Homelessness in Nevada

Nevada Homeless Trends

Is homelessness increasing or decreasing in Las Vegas? What about Reno? Which area has more homelessness? And how does Nevada compare nationally? To investigate these questions a rate of Point-in-Time (PIT) homeless per thousand population was calculated using the PIT count results and Vintage 2018 Census Bureau population estimates. Annual PIT data is available from 2007 onward. [i]

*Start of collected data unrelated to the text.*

C18H20Au2N8 [P-1] by ML-r²SCAN+rVV10 -> electron density-of-states effective mass 3.6 m_0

the Ti3Ga/InAlAs2 (001) interface was studied in ML-r²SCAN, where its interfacial energy γ equals 0.10 J m-2.
Within ML-r²SCAN, PdSn on SiGe(001) is found to have an interfacial energy γ of 0.76 J m-2.
Within ML-r²SCAN, the Sc3In/Ga2AsP (001) interface is found to have an interfacial energy γ of -1.66 J m-2.
Within ML-r²SCAN, the NiSb/BP (001) interface is found to have an interfacial energy γ of 1.12 J m-2.
Within ML-r²SCAN, Mo2C on InP(110) is found to have an interfacial energy γ of 1.45 J m-2.
the LaZn4/SiGe (110) interface was studied in ML-r²SCAN, where its interfacial energy γ equals 0.38 J m-2.
the Zr3Si2/Ga2AsP (110) interface was studied in ML-r²SCAN, where its interfacial energy γ equals 0.36 J m-2.
the WNi4/ZnS (001) interface was studied in ML-r²SCAN, where its interfacial energy γ equals 1.38 J m-2.
Within ML-r²SCAN, the CaSi2/AlGaN2 (000-1) interface is found to have an interfacial energy γ of 0.69 J m-2.
Within ML-r²SCAN, the La2Ni3/c-BN (110) interface is found to have an interfacial energy γ of 2.80 J m-2.
Within ML-r²SCAN, the Ni2B/In2AsP (110) interface is found to have an interfacial energy γ of 1.11 J m-2.
Within ML-r²SCAN, MoRh3 on c-BN(001) is found to have an interfacial energy γ of 4.36 J m-2.
Within ML-r²SCAN, the NiBi2/3C-SiC (001) interface is found to have an interfacial energy γ of 1.34 J m-2.
Within ML-r²SCAN, the Sc/c-BN (001) interface is found to have an interfacial energy γ of 0.18 J m-2.
the Nb3Ga/ZnTe (001) interface was studied in ML-r²SCAN, where its interfacial energy γ equals 0.76 J m-2.
Within ML-r²SCAN, the ZrIr2/6H-SiC (000-1) interface is found to have an interfacial energy γ of 1.21 J m-2.
Within ML-r²SCAN, the ScNi/SiGe (001) interface is found to have an interfacial energy γ of -0.54 J m-2.
the NbN/Ga2AsP (001) interface was studied in ML-r²SCAN, where its interfacial energy γ equals 0.63 J m-2.
Within ML-r²SCAN, ScAg on Ga2AsP(001) is found to have an interfacial energy γ of -1.02 J m-2.
Within ML-r²SCAN, the NiP3/Ge (111) interface is found to have an interfacial energy γ of 0.67 J m-2.
ScCu on O-terminated diamond(111) was studied in ML-r²SCAN, where its interfacial energy γ equals -6.88 J m-2.
Within ML-r²SCAN, the TiNi/CdSe (000-1) interface is found to have an interfacial energy γ of -0.21 J m-2.
Within ML-r²SCAN, the TiN/InAlAs2 (110) interface is found to have an interfacial energy γ of 1.79 J m-2.
the VPt/AlGaSb2 (001) interface was studied in ML-r²SCAN, where its interfacial energy γ equals 0.49 J m-2.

Estimates, from a fitted model

The ML-estimated ionization potential of CdSe0.02S0.98 has a value of 7.44 electron-volts.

Values estimated by a neural network for possibly hypothetical materials

ML-r2SCAN+rVV10 with HSE06 band edges gives F-43m InAs(110) on P-31m SrSb2O6(10-12) a valence band offset of InAs with respect to SrSb2O6 of 3.52 eV.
Estimates from a network trained on simulations for materials that may not exist

Task: estimate the ML-r2SCAN result for a neutral O vacancy (V_{O}) in Pb2Ta2O7 in No. 227 (under oxygen-rich conditions).
Answer: defect formation energy 3.68 eV

Task: estimate the ML-r2SCAN result for a neutral Ta vacancy in Ta2Ti2C3 in C2/m (Ta-rich).
Answer: defect formation energy 5.35 eV

Q: What does ML-r2SCAN give for a neutral W vacancy (V_{W}) in W2Pd3 in No. 63 (under tungsten-rich conditions)?
A: The defect formation energy is 1.54 eV.

Task: estimate the ML-r2SCAN+U result for a neutral Re vacancy in W5Re2O22 in C2 (Re-rich).
Answer: defect formation energy 9.79 eV

Q: What does ML-r2SCAN give for a neutral N vacancy (V_{N}) in Sc4Zr8N15 in No. 12 (under nitrogen-rich conditions)?
A: The defect formation energy is -0.49 eV.

Q: What does ML-r2SCAN give for a neutral Au vacancy (V_{Au}) in BaAuSb in No. 194 (under gold-rich conditions)?
A: The defect formation energy is 0.71 eV.

Q: What does ML-r2SCAN give for a neutral Pd vacancy (V_{Pd}) in HfPdAu4 in No. 12 (under palladium-rich conditions)?
A: The defect formation energy is 1.35 eV.

Task: estimate the ML-r2SCAN result for a neutral B vacancy (V_{B}) in ScZr6B in No. 2 (under boron-rich conditions).
Answer: defect formation energy 1.79 eV

Task: estimate the ML-LDA result for a neutral O vacancy in K5Ba3Bi4Pt4O24 in P-43m (O-rich).
Answer: defect formation energy 0.24 eV

Task: estimate the ML-r2SCAN result for a neutral Pt vacancy (V_{Pt}) in Hf3Pt2Ga9 in No. 71 (under platinum-rich conditions).
Answer: defect formation energy 1.62 eV

Q: What does ML-r2SCAN give for a neutral Ba vacancy (V_{Ba}) in Ba3Ti2O7 in No. 139 (under barium-rich conditions)?
A: The defect formation energy is 8.76 eV.

Task: estimate the ML-r2SCAN result for a neutral N vacancy (V_{N}) in Mn3NbN4 in No. 221 (under nitrogen-rich conditions).
Answer: defect formation energy 0.59 eV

The U.S. Department of Housing and Urban Development (HUD) requires each Continuum of Care (CoC) in the country to carry out the PIT count of both the sheltered and unsheltered homeless sometime in the last week of January. Using a rate of PIT homeless count per thousand population helps to account for population increase or decrease and helps facilitate comparisons across regions. 

The figure shows a time trend for total homeless PIT counts per 1,000 population by each of the Nevada CoCs, Las Vegas/Clark County CoC, Reno/Sparks/Washoe County CoC (Washoe County CoC) and Nevada Balance of State CoC (Rural Nevada CoC) and for the U.S. from 2007 to 2018. 

The Las Vegas region has had the highest rate of homeless PIT count throughout the 2007 to 2018 period. However, they've also recorded the largest drop in the rate from 4.0 to 2.7 per thousand, a drop of 32%. The rural CoC has always reported the lowest rate, varying from 0.8 to 1.3 per thousand. However, the rural CoC is typically not able to carry out the count in each  of the counties, and it may be even more difficult to obtain a full count than in urban areas. The Reno trend may be the most dramatic, having trended mostly downward from 2.1 to 1.8 per thousand, approximately with the national rate, until 2015 when the Reno rate started increasing while the national homeless PIT per thousand rate has continued to decrease. By 2018 the Reno area CoC reported 2.6 per thousand, a rate just under the Las Vegas rate of 2.7 per thousand.  In a 2001 paper, Quigley and Raphael link homelessness to economic conditions including housing prices, vacancy levels and rent-to-income ratios.[ii] The expansion of an industrial park in Storey County in conjunction with the recovery seems to have had a large impact on the Reno employment and housing market. According to the local Johnson, Perkins and Griffin apartment survey, it was in 2015 that average rents increased by 9% over the previous year with double digit rent increases in 2016 and 2017. For nearly a decade previous to this rents increased modestly or even decreased. In addition, a city campaign to reduce blight began in 2015 to demolish motels that have traditionally been housing of last resort for lower income households. The city campaign added on to an already considerable level of motel demolition in the private sector. Either or both of these changes may have influenced the rate of homeless point-in-time count in Reno.

For similar comparisons for southwestern states and for veteran homelessness rates contact Elizabeth Fadali at efadali@housing.nv.gov and request the PIT Homeless Count Trend Graphs. 

[i]  The PIT count is a snapshot of homelessness on one particular day and is not the same as the estimate of total population that has experienced a bout of homelessness over the entire year. By its nature it is not easy to accurately count people without an established home so the PIT count must be understood in that context. Counts may be influenced by many factors including the weather, number of volunteers available and more. For more information see U.S. Housing and Urban Development. 2014. Point-in-Time Count Methodology Guide at PIT-Count-Methodology-Guide.pdf. For more PIT data see the Point-in-Time Count.

[ii] Quigley, J. M. and S. Raphael (2001). "THE ECONOMICS OF HOMELESSNESS: THE EVIDENCE FROM NORTH AMERICA." European Journal of Housing Policy 1(3): 323-336.